Very quiet once visitors left and the Centre closed for the evening at 10pm. Around 30 motorhomes camped there for the night.
Saturday 1st July – Saltstraumen, Norway
Overcast day though reasonably warm, we headed for Bodo and Saltstraumen.
More toll roads as we went over the Saltstraumen bridge.
Saltstraumen is a small town around 33 kms south of Bodo. At every high tide, the world’s largest maelstrom occurs and we wanted to be there to see it. We camped under the bridge, where although it states a fee of NOK 200 would be charged, we were told there was no charge when we went looking for a ticket machine. Big surprise as everywhere you go here, it costs money!
We arrived at 3.30 pm and high tide was 6.05pm – only had 2.5 hours to wait.
Sat under the bridge and waited with around 50+ other people.
The maelstrom occurs as two waterways meet each with two tides going in opposite directions. Best time suggested is high tide.
Having spent a great deal of time on the water with boats we have owned, we found this more than a little disappointing, though to those not in the same boat, so to speak, it may have been interesting.

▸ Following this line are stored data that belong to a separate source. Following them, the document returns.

First-principles data

* CrB-type HfAl: r2SCAN N(E) within ~0.2 eV of EF 0.514 states/eV per atom, Fermi-surface average of vF 5.194 10⁵ m/s, melting point 1841 K [experiment: melting point 2073 K (congruent melting point from the assessed Al-Hf phase diagram)]
* TiAlN2 in P3m1: PBEsol N(E) within ~0.2 eV of EF 0.214 states/eV per atom, G_VRH 85.77 GPa, Hill Young's modulus EH 225.4 GPa, second-order elastic constant C11 331.9 GPa, second-order elastic constant C12 151.5 GPa, second-order elastic constant C13 136.0 GPa [experiment: Ti0.5Al0.5N (alloy): Young's modulus 450 GPa (film, approximate, sputtered coating, residual stress -1.5 GPa)]
* Ru9Pt in P-6m2, at 3 GPa: PBE N(E) within ~0.2 eV of EF 0.863 states/eV per atom
* Ag in R-3m, at 2 GPa: optB88-vdW N(E) within ~0.2 eV of EF 0.280 states/eV per atom, Fermi-surface average of vF 13.28 10⁵ m/s
* CoPt2Ni2 in Imm2: PBEsol N(E) within ~0.2 eV of EF 1.296 states/eV per atom, spin polarization P close to the Fermi level -63.70 %, largest single-site spin moment (m_max) 1.857 μ_B
* Cs in Fm-3m: WC N(E) within ~0.2 eV of EF 1.246 states/eV per atom, Fermi-surface average of vF 5.407 10⁵ m/s
* HfNiSi2 in Pmma: PBE N(E) within ~0.2 eV of EF 0.433 states/eV per atom
* FeB-type TiSi in Pnma, +1% biaxial strain in the (001) plane: PBEsol N(E) within ~0.2 eV of EF 0.298 states/eV per atom, total energy per atom referenced to zero strain 2.948 meV/atom, mean in-plane stress σ∥ (positive = tensile) 3.230 GPa
* PtMoCSn in P3m1, at 12 GPa: PBE N(E) within ~0.2 eV of EF 0.652 states/eV per atom
* CrNbTe4 in Cmmm: PBEsol N(E) within ~0.2 eV of EF 0.685 states/eV per atom, spin polarization P close to the Fermi level 20.12 %
* PbZnSSe in P-6m2: LDA (remark: doubtful) N(E) within ~0.2 eV of EF 0.269 states/eV per atom
* TaWN2 in P3m1: SCAN N(E) within ~0.2 eV of EF 0.733 states/eV per atom, Fermi-surface average of vF 2.757 10⁵ m/s
* Au2CuClBr2 in P3m1: PBE+D3(BJ) (remark: doubtful) N(E) within ~0.2 eV of EF 0.284 states/eV per atom
* B5N3As2 in R3m: PBEsol N(E) within ~0.2 eV of EF 0.088 states/eV per atom
* HfS2 in P-3m1, on the lattice of NbS2: PBE+D3(BJ) N(E) within ~0.2 eV of EF 0.112 states/eV per atom
* MoRu3 in P-6m2, +3% uniaxial strain along [11-20]: r2SCAN N(E) within ~0.2 eV of EF 0.930 states/eV per atom, Fermi-surface average of vF 4.765 10⁵ m/s
* Al3P2As in P-3m1, +1% biaxial strain in the (0001) plane: r2SCAN N(E) within ~0.2 eV of EF 0.275 states/eV per atom, total energy per atom referenced to zero strain 2.112 meV/atom, mean in-plane stress σ∥ (positive = tensile) 1.977 GPa
* CsCl-type RuSi: PBE N(E) within ~0.2 eV of EF 0.119 states/eV per atom, G_VRH 108.3 GPa, Hill Young's modulus EH 284.7 GPa, second-order elastic constant C11 499.9 GPa, second-order elastic constant C12 132.6 GPa, second-order elastic constant C44 74.96 GPa
* MoReP2Br2 in P-6m2: PBE+D3(BJ) N(E) within ~0.2 eV of EF 0.622 states/eV per atom
* Ag2MnSi in Fm-3m: PBEsol N(E) within ~0.2 eV of EF 0.337 states/eV per atom, Fermi-surface average of vF 6.644 10⁵ m/s, spin polarization P close to the Fermi level -28.09 %, largest single-site spin moment (m_max) 3.787 μ_B
* AgIn2Sn2 in Fmm2: PBEsol N(E) within ~0.2 eV of EF 0.466 states/eV per atom
* 2H-AgNiO2 in P63/mmc: PBE N(E) within ~0.2 eV of EF 0.517 states/eV per atom, largest single-site spin moment (m_max) 0.742 μ_B [experiment: AgNiO2 (2H delafossite, charge-ordered tripled cell, P6322): ordered moment 1.552 μB (for Ni, 4 K, neutron powder diffraction)]
* Nb4AsP3 in C2, +1.6% biaxial strain in the (001) plane: BLYP N(E) within ~0.2 eV of EF 0.219 states/eV per atom, total energy per atom referenced to zero strain 9.229 meV/atom, mean in-plane stress σ∥ (positive = tensile) 5.079 GPa
* ZrTaC2 in R-3m: r2SCAN+rVV10 N(E) within ~0.2 eV of EF 0.264 states/eV per atom, Fermi-surface average of vF 7.797 10⁵ m/s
Simulation summary

a VCr2Mn(110) slab (F-43m, no. 216) (8.0 Å film) was studied in SevenNet-l3i5 (machine-learned potential), where its surface energy equals 3.1 J/m2.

Calculated properties

LDA on PBEsol geometries predicts that randomly placed Mo atoms on Al sites in Mo3Al (space group Pm-3n) (3.1 per 100 lattice sites, or 12% of the Al sites) has a density of states at the Fermi level of 0.49 states/(eV atom).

From our point of view, certainly not worth going to Bodo via Salstraumen unless the plan is to go over to Lofoten Islands by ferry.
Headed back to Ziggy and had a couple of stiff Vodkas to warm up before dinner.
Sunday 2nd July – Bodo, Norway
Weather: Totally miserable outside with very little chance of changing, though the long range weather forecast suggested it would fine up by Thursday.
We had intended to take the ferry to Lofoten Islands so decided to give it another day to clear up so headed for Bodo about 33 kms away. Dropped into the Tourist Centre in town and picked up some brochures about “must dos” in North Western Norway and then to find somewhere to camp for the night (so to speak) and read all about it.
Today, we went through at least four new toll roads that the sat nav did not pick up – ouch!!! Each time the minimum cost for us as we are over 3.5 ton is around $8 a time and I MEAN MINIMUM cost.
Headed up the hill to a place suggested by one of the blog sites we follow and after one more toll !! found the spot which had absolutely magnificent views across Vestfjordan on one side and the township of Bodo on the other. This was the starting point for a hike to Keiserstein – the Emperors Pass. There were two plateaus with the Lower being very busy as it was the starting point of some great hikes and the upper (where we camped) much quieter but better views.
We were joined by three other motorhomes during the afternoon and evening.
Around 11pm, there were patches of sun over the mountains way over in the distance, so took the opportunity to take a couple of photos and went to bed ever hopeful that tomorrow would be OK to travel on the ferry to Lofoten.
Coordinates for this site are 67.30118. 14.44281.
Monday 3rd July – Ulvsvag, Norway
Weather: worse than yesterday (if possible).
Put on the gum boots and parted the webbed feet and made an executive decision to bypass the ferry here and move further north until the weather cleared. Forecast now says rain until Thursday so will take the long way round by road to Lofoten which should take a couple of days (no ferry a saving of over $300-$400).
Another four tolls at least today – becoming a little tired of all the toll roads in Norway- there is absolutely no way around them unless you travel hundreds of miles to get around them. The government here really makes travellers pay a high price but the scenery is so unbelievably special – pay the price or don’t come, we think is the attitude.
Travelled again through high mountains with snow and rivers and forests – just so beautiful but the rain slowed us down a bit so stopped around 2pm for a well deserved rest.
Have seen the Xmas trees in the forests, the snow on the mountains – all that is left is to see Santa Claus at the North Pole with his turbo jetted reindeers. Have not sighted Rudolph and his friends as yet but have been told we will closer to Nord Kapp.
No where special tonight – just outside this little town in a quiet wild camp spot with at last count at 9pm – 6 other motorhomes.